DESCRIPTION OF THE TASK ::
Using the earnings call excerpt on the truck market, state whether each of these statements agrees with the text, replying yes or no and quoting the deciding words exactly: (a) The vocational market has turned weak for R. Feight's company. (b) Customers in the truckload sector are still seeing low spot rates and low contract rates. (c) The US-Canada outlook was, in the first speaker's view, raised by about 10,000 units.

PASSAGE FOR REVIEW ::
+-------+

Got it. That's helpful. And then my second question is I think you tweaked lower the US-Canada outlook by about 10,000 units. What are some of the pockets of strength versus weakness? What I'm trying to understand is which category within that bucket weakened in the last few months that drove you to reduce the outlook?

R. Feight

Sure, Tami. Good question to think about the totality of the market. What we see is like the vocational market remains strong for us. We still have a lot of demand for our market-leading trucks for Peterbilt and Kenworth in that space. The LTL market remains healthy with kind of a normal cadence to it.
But I think our customers in the truckload sector are still seeing spot rates at low levels and contract rates at low levels. And maybe that's the part that there might have been an expectation of starting to lift off the bottom at this point for them.

Tami Zakaria

Got it. Okay, great. Thank you.

Operator

Angel Castillo, Morgan Stanley.

Angel Castillo

Hi. Good morning. Thanks for taking my question.
I just wanted to go back to the comment about price cost and perhaps -- hi, Preston -- just the price cost comment around the parts segment, if we could kind of expand on that more broadly for trucks, parts, and the full kind of equipment business. Just curious if price cost is going to be a little bit more negative or under pressure across just the broader business. And your comment around maintaining share in the parts business, how should we think about that as it pertains to pricing strategy both in parts, but also any kind of weakness in trucks as well and pricing strategy there?

+-------+

DATASET EXCERPTS ::
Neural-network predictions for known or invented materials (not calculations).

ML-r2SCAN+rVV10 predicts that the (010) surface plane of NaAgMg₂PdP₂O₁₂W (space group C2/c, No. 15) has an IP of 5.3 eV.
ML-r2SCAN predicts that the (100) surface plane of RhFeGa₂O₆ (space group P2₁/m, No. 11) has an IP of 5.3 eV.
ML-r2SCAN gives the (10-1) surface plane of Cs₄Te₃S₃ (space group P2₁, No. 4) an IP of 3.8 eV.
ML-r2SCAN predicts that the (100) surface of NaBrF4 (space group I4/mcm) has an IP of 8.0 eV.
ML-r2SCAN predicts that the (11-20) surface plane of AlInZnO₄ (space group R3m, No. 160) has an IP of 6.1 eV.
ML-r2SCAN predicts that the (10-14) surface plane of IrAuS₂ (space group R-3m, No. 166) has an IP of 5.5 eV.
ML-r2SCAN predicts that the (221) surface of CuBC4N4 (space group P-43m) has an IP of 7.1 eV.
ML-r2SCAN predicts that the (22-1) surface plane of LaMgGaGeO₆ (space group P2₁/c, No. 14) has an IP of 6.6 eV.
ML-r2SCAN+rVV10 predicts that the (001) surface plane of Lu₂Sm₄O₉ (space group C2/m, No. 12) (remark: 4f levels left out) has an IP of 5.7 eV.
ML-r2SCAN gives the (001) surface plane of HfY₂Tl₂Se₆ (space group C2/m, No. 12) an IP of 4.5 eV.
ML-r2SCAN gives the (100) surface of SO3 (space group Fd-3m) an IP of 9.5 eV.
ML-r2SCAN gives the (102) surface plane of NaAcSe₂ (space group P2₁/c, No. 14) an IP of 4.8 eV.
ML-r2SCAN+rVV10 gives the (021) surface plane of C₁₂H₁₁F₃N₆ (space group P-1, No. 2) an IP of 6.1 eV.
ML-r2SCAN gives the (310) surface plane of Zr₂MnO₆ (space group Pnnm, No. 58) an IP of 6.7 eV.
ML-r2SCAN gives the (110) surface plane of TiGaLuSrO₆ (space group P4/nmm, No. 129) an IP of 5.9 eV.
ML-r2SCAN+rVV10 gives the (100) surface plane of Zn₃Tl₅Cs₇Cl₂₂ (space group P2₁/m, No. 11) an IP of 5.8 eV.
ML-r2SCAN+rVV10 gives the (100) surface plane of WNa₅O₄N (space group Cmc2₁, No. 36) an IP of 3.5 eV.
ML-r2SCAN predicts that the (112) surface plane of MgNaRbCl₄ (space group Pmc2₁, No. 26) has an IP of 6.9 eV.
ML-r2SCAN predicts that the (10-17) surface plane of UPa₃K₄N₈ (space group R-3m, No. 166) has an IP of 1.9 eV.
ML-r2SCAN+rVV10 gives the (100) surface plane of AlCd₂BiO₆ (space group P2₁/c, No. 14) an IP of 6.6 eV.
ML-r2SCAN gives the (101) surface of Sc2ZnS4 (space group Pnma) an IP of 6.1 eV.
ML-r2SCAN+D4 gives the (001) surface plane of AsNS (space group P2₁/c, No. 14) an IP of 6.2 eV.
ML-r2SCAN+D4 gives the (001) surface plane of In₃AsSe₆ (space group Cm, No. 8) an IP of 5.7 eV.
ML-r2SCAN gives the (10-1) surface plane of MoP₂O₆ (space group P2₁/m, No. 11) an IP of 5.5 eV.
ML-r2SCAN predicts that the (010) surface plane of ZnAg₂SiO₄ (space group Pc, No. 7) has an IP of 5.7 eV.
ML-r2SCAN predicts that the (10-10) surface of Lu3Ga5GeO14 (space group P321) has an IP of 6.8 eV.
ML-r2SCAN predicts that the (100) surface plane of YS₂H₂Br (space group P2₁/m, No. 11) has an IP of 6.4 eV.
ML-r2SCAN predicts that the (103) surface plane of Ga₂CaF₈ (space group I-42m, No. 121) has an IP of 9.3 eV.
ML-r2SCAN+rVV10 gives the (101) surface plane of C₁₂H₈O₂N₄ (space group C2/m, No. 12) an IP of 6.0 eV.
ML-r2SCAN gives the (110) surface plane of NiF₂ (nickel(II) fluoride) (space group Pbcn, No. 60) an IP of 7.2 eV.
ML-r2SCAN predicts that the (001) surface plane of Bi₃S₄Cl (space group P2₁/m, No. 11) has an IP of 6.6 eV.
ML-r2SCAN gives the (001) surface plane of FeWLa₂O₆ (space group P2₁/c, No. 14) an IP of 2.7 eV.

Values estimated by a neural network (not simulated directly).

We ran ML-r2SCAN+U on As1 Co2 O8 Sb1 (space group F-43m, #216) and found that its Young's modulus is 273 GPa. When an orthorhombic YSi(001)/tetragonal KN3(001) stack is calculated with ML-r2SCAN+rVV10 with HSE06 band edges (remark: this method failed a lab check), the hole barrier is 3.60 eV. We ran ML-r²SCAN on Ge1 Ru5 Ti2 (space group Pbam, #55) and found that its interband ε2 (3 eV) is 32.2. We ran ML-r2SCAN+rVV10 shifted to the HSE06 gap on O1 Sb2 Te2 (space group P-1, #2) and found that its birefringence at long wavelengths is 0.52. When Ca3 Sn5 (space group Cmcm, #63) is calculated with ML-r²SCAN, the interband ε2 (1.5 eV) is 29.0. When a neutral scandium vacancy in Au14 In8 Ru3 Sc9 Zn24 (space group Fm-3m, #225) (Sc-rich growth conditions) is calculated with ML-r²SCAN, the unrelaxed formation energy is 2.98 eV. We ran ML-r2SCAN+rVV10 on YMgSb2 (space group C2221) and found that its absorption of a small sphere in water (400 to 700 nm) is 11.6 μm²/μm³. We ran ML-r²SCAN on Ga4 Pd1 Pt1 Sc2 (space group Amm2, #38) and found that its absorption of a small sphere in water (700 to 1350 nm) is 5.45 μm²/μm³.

+-------+

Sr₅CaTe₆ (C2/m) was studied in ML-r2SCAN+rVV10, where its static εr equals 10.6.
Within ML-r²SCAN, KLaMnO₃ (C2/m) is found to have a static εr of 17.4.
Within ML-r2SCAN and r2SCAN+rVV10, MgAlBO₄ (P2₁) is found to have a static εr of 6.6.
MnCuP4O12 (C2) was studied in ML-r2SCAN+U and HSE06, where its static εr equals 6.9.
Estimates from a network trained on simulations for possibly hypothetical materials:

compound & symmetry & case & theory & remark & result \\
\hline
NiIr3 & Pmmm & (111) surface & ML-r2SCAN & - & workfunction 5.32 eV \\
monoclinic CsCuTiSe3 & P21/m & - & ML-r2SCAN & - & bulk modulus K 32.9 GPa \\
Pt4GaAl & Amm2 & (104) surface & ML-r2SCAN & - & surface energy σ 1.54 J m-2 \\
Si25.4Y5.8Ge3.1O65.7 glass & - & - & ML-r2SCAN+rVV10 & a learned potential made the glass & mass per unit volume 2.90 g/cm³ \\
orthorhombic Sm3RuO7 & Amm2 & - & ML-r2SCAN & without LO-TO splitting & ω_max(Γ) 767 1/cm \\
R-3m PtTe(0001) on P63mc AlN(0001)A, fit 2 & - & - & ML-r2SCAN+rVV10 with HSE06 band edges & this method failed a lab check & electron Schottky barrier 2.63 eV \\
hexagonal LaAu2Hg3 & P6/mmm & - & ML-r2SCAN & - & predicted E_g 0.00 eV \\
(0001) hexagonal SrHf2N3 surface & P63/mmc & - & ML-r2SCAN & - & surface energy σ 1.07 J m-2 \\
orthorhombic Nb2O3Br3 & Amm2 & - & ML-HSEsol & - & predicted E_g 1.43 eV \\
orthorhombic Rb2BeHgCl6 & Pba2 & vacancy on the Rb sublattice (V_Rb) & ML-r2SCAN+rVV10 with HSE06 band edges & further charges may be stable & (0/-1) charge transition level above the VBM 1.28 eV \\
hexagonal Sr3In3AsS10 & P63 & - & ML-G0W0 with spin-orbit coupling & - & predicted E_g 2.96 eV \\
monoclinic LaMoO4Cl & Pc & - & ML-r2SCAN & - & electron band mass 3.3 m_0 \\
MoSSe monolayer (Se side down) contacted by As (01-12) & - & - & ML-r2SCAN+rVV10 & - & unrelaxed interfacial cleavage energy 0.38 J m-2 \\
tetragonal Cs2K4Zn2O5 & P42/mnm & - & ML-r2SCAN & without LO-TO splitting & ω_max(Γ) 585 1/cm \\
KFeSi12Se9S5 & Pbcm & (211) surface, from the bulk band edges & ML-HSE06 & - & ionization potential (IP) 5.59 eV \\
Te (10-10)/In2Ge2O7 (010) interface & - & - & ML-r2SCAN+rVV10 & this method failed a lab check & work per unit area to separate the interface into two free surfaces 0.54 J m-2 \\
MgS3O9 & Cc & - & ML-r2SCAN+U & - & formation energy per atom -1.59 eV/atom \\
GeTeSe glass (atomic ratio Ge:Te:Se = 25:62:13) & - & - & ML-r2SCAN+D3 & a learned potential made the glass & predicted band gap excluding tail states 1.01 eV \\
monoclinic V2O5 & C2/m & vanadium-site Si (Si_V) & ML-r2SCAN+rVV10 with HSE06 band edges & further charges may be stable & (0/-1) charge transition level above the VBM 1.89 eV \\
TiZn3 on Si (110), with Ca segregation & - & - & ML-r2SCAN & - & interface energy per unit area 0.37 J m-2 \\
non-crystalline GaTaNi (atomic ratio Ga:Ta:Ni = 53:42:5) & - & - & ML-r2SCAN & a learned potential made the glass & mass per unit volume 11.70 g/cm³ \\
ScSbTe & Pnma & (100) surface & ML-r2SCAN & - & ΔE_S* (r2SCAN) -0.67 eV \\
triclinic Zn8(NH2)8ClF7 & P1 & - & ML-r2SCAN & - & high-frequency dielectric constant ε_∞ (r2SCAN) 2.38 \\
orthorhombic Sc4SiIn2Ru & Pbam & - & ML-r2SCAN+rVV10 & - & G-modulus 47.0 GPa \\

+-------+

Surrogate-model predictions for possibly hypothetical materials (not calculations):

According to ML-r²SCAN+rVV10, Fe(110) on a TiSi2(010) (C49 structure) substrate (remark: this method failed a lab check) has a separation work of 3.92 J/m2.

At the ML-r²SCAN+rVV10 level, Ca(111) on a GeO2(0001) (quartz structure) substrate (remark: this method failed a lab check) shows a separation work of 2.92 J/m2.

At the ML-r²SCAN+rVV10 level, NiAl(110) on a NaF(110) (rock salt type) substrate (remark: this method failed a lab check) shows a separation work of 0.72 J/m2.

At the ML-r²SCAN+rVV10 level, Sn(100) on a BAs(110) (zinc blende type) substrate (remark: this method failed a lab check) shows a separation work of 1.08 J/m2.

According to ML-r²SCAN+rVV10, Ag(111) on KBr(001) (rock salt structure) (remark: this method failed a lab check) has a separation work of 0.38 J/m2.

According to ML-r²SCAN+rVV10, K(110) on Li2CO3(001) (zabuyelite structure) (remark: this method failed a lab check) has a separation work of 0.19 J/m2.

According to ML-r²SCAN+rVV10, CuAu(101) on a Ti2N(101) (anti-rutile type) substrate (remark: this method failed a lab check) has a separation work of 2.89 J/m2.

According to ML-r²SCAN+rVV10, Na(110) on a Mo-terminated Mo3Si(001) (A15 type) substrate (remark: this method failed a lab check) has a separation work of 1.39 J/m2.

+-------+

EXERCISE RESULT ::
(a) No: "the vocational market remains strong for us"
(b) Yes: "our customers in the truckload sector are still seeing spot rates at low levels and contract rates at low levels"
(c) No: "I think you tweaked lower the US-Canada outlook by about 10,000 units"